OKC citizens, long a prosperous group living in a state capital that is #34 in our deep Place category is amidst a torrent of doubling down on their great weather, low commute time and safety.
Fueled by their #28 ranking for Prosperity, including #35 for Fortune 500 companies and the 24th-highest Household Income, the city is now in torrid build out mode, largely funded by a unique city-building program called MAPS 3. The city’s capital improvements program “uses a one-cent, limited-term sales tax to pay for debt-free projects that improve our quality of life.” It’s also managed by the City Council with the help of a citizens advisory board.
As a longtime business center for the energy, biosciences and aerospace sectors, this is a city where linear thinking just doesn’t cut it.
Yes, there is a new $287-million convention center opening downtown in in 2020, boasting 200,000 square feet of exhibit space, a 35,000-square-foot ballroom and 50,000 square feet of additional space paired with a prime location near the Myriad Botanical Gardens.

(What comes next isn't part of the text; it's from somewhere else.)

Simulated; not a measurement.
{"formula": "Fr3P2Cl9", "space_group": "P-3m1", "property": "spin–orbit splittings at the band edges", "method": {"name": "r²SCAN with spin–orbit coupling", "program": "dft", "known_error": "In our tests on 11 semiconductors with no atom heavier than tellurium, r²SCAN's split-off energies were typically 5% under the measured ones (in Carrier and Wei, arXiv:cond-mat/0403409), while its gaps are usually too narrow, and its spin splittings have had only one test against measurement (Sakano et al., arXiv:1205.3005)."}, "notes": ["The bands, and so the gap, were made self-consistent with spin–orbit coupling, with no atom moved.", "The crystal has an inversion, which with time reversal keeps every level twofold, so no band's spins are split.", "Coordinates of k are in the reciprocal axes of the conventional cell.", "The remaining notes are on the crystal's structure and ground state.", "Nearly all the compounds of Fr from which the hull is built are copies of like elements' compounds, so a missing competing phase is likelier than usual.", "The gap of a halide in r²SCAN+rVV10 is typically 25 to 35% too narrow, by our tests."], "values": {"r²SCAN_gap_without_the_coupling_eV": 2.29, "r²SCAN_gap_with_the_coupling_eV": 2.29, "valence_top_at": "Γ", "conduction_bottom_at": "near k = (0, 0.24, 0.36)", "valence_spin_splitting_meV": 0, "valence_spin_splitting_coefficient_α_eV_Å": 0, "conduction_spin_splitting_meV": 0, "conduction_spin_splitting_coefficient_α_eV_Å": 0}, "structure": {"cell": {"a": 7.374, "c": 8.892}, "sites": [["Fr", "1a", 0, 0, 0], ["Fr", "2d", "1/3", "2/3", 0.3158], ["P", "2d", "1/3", "2/3", 0.8121], ["Cl", "3e", 0.5, 0, 0], ["Cl", "6i", 0.1872, 0.8128, 0.6766]], "relaxed_in": "r²SCAN+rVV10", "starting_structure": "a guess, made by putting other elements into another crystal's structure, with its cell estimated from like compounds, by learned potentials and a fit to DFT's volumes"}, "ground_state": {"method": "r²SCAN+rVV10", "program": "dft", "energy_above_hull_meV_per_atom": 0, "magnetic_order": "none"}, "notes_on_the_results": {"notes": ["Without the coupling, neither edge is a threefold level that lies clear of the other bands, so no split-off energy is given."]}, "run_times": {"this_property": ["r²SCAN single point, 2 runs (14 atoms): 15 s (3×3×3 k-mesh) and 18 s (5×5×5 k-mesh) on 4 vCPUs (Intel Xeon).", "r²SCAN single point with band energies, 3 runs (14 atoms, 3×3×3 k-mesh): from 23 s (bands at 11 k-points) to 35 s (bands at 27 k-points) on 4 vCPUs (Intel Xeon), summing to 87 s.", "r²SCAN+SOC single point with band energies (14 atoms, 3×3×3 k-mesh, with a search for the band edges over many further k-points): 6.4 min on 16 vCPUs (Intel Xeon).", "Together these used 1.8 vCPU-hours."]}}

But there is also the opening of the only urban whitewater rafting facility in the world. Already designated as an official Olympic and Paralympic training site, Oklahoma City is creating the finest rowing racecourse in the world while investing $25 million in a public whitewater kayaking facility for all skill levels. This builds on the 2016 opening of the city’s whitewater rafting facility, RIVERSPORT Rapids, one of only six man-made white water courses in the country. And yes, both project were funded by MAPS 3.
Most recently, the city was chosen as one of four communities to receive a multi-year grant from the Outdoor Foundation, which aims to make getting outside part of the fabric of peoples’ lives by providing repeat experiences of fun, joy and learning in the outdoors for kids and families of all backgrounds. The city ranks #50 in Parks & Outdoors and #11 in Weather.

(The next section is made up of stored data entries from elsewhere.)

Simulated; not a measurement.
{"formula": "Y2CrPt4Ge3", "space_group": "P-4m2", "property": "magnetic moments under pressure", "method": {"name": "r²SCAN, from cells of slightly less and more volume with the shape and atoms relaxed, at 0 K", "program": "dft", "known_error": "In our tests of r²SCAN on three strongly magnetic metals, the net moment's fall with pressure was within 12% of the measured one in two of them, but three times too small in YFe₂, and in 29 crystals whose d ln m/d ln V was 1 or more, another meta-GGA found no magnetic order in half, and typically differed by a factor of two in the rest."}, "notes": ["The values leave out spin–orbit coupling.", "The remaining notes are on the crystal's structure and ground state.", "r²SCAN puts the magnetic metals Cr, Fe and Co too low in energy beside many of their compounds, so one that has been made can seem unstable, most of all where that element is among its competing phases.", "r²SCAN can give a metal moments that are too large, or that the real one lacks, and can choose the wrong order."], "structure": {"cell": {"a": 4.181, "c": 10.494}, "sites": [["Y", "2g", 0, 0.5, 0.2536], ["Cr", "1a", 0, 0, 0], ["Pt", "1c", 0.5, 0.5, 0.5], ["Pt", "1d", 0, 0, 0.5], ["Pt", "2g", 0, 0.5, 0.8629], ["Ge", "1b", 0.5, 0.5, 0], ["Ge", "2g", 0, 0.5, 0.635]], "relaxed_in": "r²SCAN", "starting_structure": "a calculated one from the Alexandria database"}, "values": {"log_moment_slope_with_log_volume": 0.81, "hydrostatic_bulk_modulus_GPa": 138}, "ground_state": {"method": "r²SCAN", "program": "dft", "energy_above_hull_meV_per_atom": 57, "magnetic_order": "antiferromagnetic"}, "notes_on_the_results": {"notes": ["With 2% less and more volume (steps of 0.02 in ln V), and the shape and atoms relaxed, in the same magnetic order, the pressure changes by +2.89 and −2.64 GPa, which is a bulk modulus of 138 GPa. Each 1% of volume changes a by 0.48% and c by 0.04%.", "The integral of the spin density's size, which is 0.42 μB per atom, changes by −1.66% when squeezed and by +1.58% when stretched, so d ln m/d ln V is 0.81."]}, "run_times": {"this_property": ["r²SCAN relaxation in a fixed cell, 5 runs (20 atoms, 243 k-points, spin-polarised): from 31 s (2 steps) to 3.8 min (3 steps) on 16 vCPUs, summing to 7.9 min."]}}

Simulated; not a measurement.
{"formula": "Ba2RhIrN2", "space_group": "Pmmm", "property": "plasma frequency and Fermi velocity", "method": {"name": "r²SCAN", "program": "The DFT code and BoltzTraP2 26.3.1", "known_error": "In our tests on 28 metals, its plasma frequencies missed the measured ones by 13% in the median and were mostly too high, most of all in the magnets Fe and FeSn, at 1.7 and 2.6 times the measured."}, "notes": ["BoltzTraP2 interpolated the bands from 294 irreducible k-points. The sums over the Fermi surface are at 300 K, without spin–orbit coupling. The plasma frequency is Drude's, unscreened. All electrons are taken to have one mean free path λ, which isn't calculated. Correlations that make electrons heavier are left out."], "caution": "The crystal's structure or ground state is in some doubt; see the notes after the results.", "values": {"plasma_frequency_eV": 4.87, "rms_fermi_velocity_1e5_m_per_s": 7.33, "resistivity_times_mean_free_path_1e-16_ohm_m2": 16.0, "lowest_plasma_frequency_eV": 1.28, "highest_plasma_frequency_eV": 6.1, "resistivity_times_mean_free_path_along_best_axis_1e-16_ohm_m2": 11.1, "resistivity_times_mean_free_path_along_worst_axis_1e-16_ohm_m2": 133}, "structure": {"cell": {"a": 3.768, "b": 3.81, "c": 8.635}, "sites": [["Ba", "2q", 0, 0, 0.2473], ["Rh", "1f", 0.5, 0.5, 0], ["Ir", "1h", 0.5, 0.5, 0.5], ["N", "1b", 0.5, 0, 0], ["N", "1g", 0, 0.5, 0.5]], "relaxed_in": "r²SCAN", "starting_structure": "a calculated one from the Open Quantum Materials Database"}, "ground_state": {"method": "r²SCAN", "program": "dft", "energy_above_hull_meV_per_atom": 61, "magnetic_order": "none"}, "notes_on_the_results": {"notes": ["The plasma frequency is 6.10 eV along a, 5.67 along b and 1.28 along c, with a root mean square of 4.87. On their own k-mesh, these sums have 0.35 states per eV and atom at the Fermi level.", "The resistivity times λ is 11.1 × 10⁻¹⁶ Ω m² along b, 11.1 along a and 133 along c, with a harmonic mean of 16.0.", "The remaining notes are on the crystal's structure and ground state.", "The crystal lies 61 meV per atom above another structure of this formula, one from our own calculations in space group I4/mmm."]}, "run_times": {"this_property": ["r²SCAN single point with band energies (6 atoms, 360 k-points, bands at 115 k-points): 12 s on 4 vCPUs (AMD EPYC).", "r²SCAN single point with band energies, 2 runs (6 atoms, 360 k-points): 9 s (bands at 294 k-points) and 13 s (bands at 320 k-points) on 16 vCPUs (AMD EPYC).", "BoltzTraP2, band interpolation and Boltzmann transport, 2 runs (6 atoms, 6 bands): 13 s (294 irreducible k-points) and 17 s (115 irreducible k-points) on 4 vCPUs (AMD EPYC).", "Together these used 8.7 vCPU-minutes."]}}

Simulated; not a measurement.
{"formula": "CdTeO3", "space_group": "Pnma", "property": "the band gap in LAK, TASK, mTASK or HLE17, semilocal stand-ins for a hybrid", "method": {"name": "a meta-GGA made for gaps, starting from the crystal as relaxed in r²SCAN", "program": "VASP 6.6.1", "settings": {"functional": "mTASK"}, "run_in": "mTASK", "in_general": "Each meta-GGA is self-consistent on the ground state's structure and magnetic order, without spin–orbit coupling. Against measured gaps, our mean signed errors for s–p semiconductors and for insulators over 4.5 eV were: TASK +0.1 and −0.5 eV, mTASK +0.4 and +0.5, LAK −0.2 and −2.4, HLE17 −0.3 and −1.7, and r²SCAN −0.6 and −2.5. All were low for oxides with empty d shells, and TASK averaged −0.7 in oxides and fluorides. VASP gives the levels, and our own scripts find the band edges. Any check in GPAW calls Libxc through a wrapper of our own for LAK and HLE17, and makes some of its PAW files afresh."}, "structure": {"cell": {"a": 7.493, "b": 14.566, "c": 11.082}, "sites": [["Cd", "8d", 0.0346, 0.0008, 0.2331], ["Cd", "8d", 0.216, 0.1327, 0.9781], ["Te", "4c", 0.1935, 0.25, 0.2311], ["Te", "4c", 0.4218, 0.25, 0.7304], ["Te", "8d", 0.1947, 0.085, 0.5008], ["O", "4c", 0.1543, 0.25, 0.8522], ["O", "4c", 0.3479, 0.25, 0.0971], ["O", "8d", 0.0195, 0.6501, 0.3327], ["O", "8d", 0.0569, 0.1519, 0.1712], ["O", "8d", 0.083, 0.5965, 0.0772], ["O", "8d", 0.1358, 0.5207, 0.5915], ["O", "8d", 0.2338, 0.5085, 0.8685]], "relaxed_in": "r²SCAN", "starting_structure": "a measured one from the Crystallography Open Database"}, "values": {"band_gap_in_mTASK_in_eV": 4.04, "excess_of_the_least_direct_gap_over_the_band_gap_in_mTASK_in_eV": 0.06}, "notes_on_the_results": {"notes": ["Band gap in mTASK, by VASP, on the structure that r²SCAN gave: 4.04 eV, indirect, from Γ to the zone-boundary point k = (0, 0.5, 0.5). The least direct gap is 4.10 eV, at the zone-boundary point k = (0, 0.5, 0.5). Here k is in the reciprocal axes of the conventional cell.", "Band gap in r²SCAN itself, by our DFT code in the ground state: 3.07 eV, indirect, from Γ to a point near k = (0.29, 0, 0)."]}, "run_times": {"this_calculation": ["VASP, mTASK ground state and band-edge search (80 atoms, 12 k-points): 2.3 h on 60 vCPUs (AMD EPYC)."]}}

This may be oil country, but six miles of downtown streetcar will link major attractions in the downtown area—the most extensive transit initiative of its type in the United States.
“This is a historic day decades in the making,” said Mayor David Holt at the December 2018 ribbon cutting. “Our streetcar will be an important economic development tool for our entire city, accommodating visitors and residents alike. It will encourage walkability downtown, answer the question of how residents and visitors will circulate downtown once they arrive, and will inspire private investment all along the route.”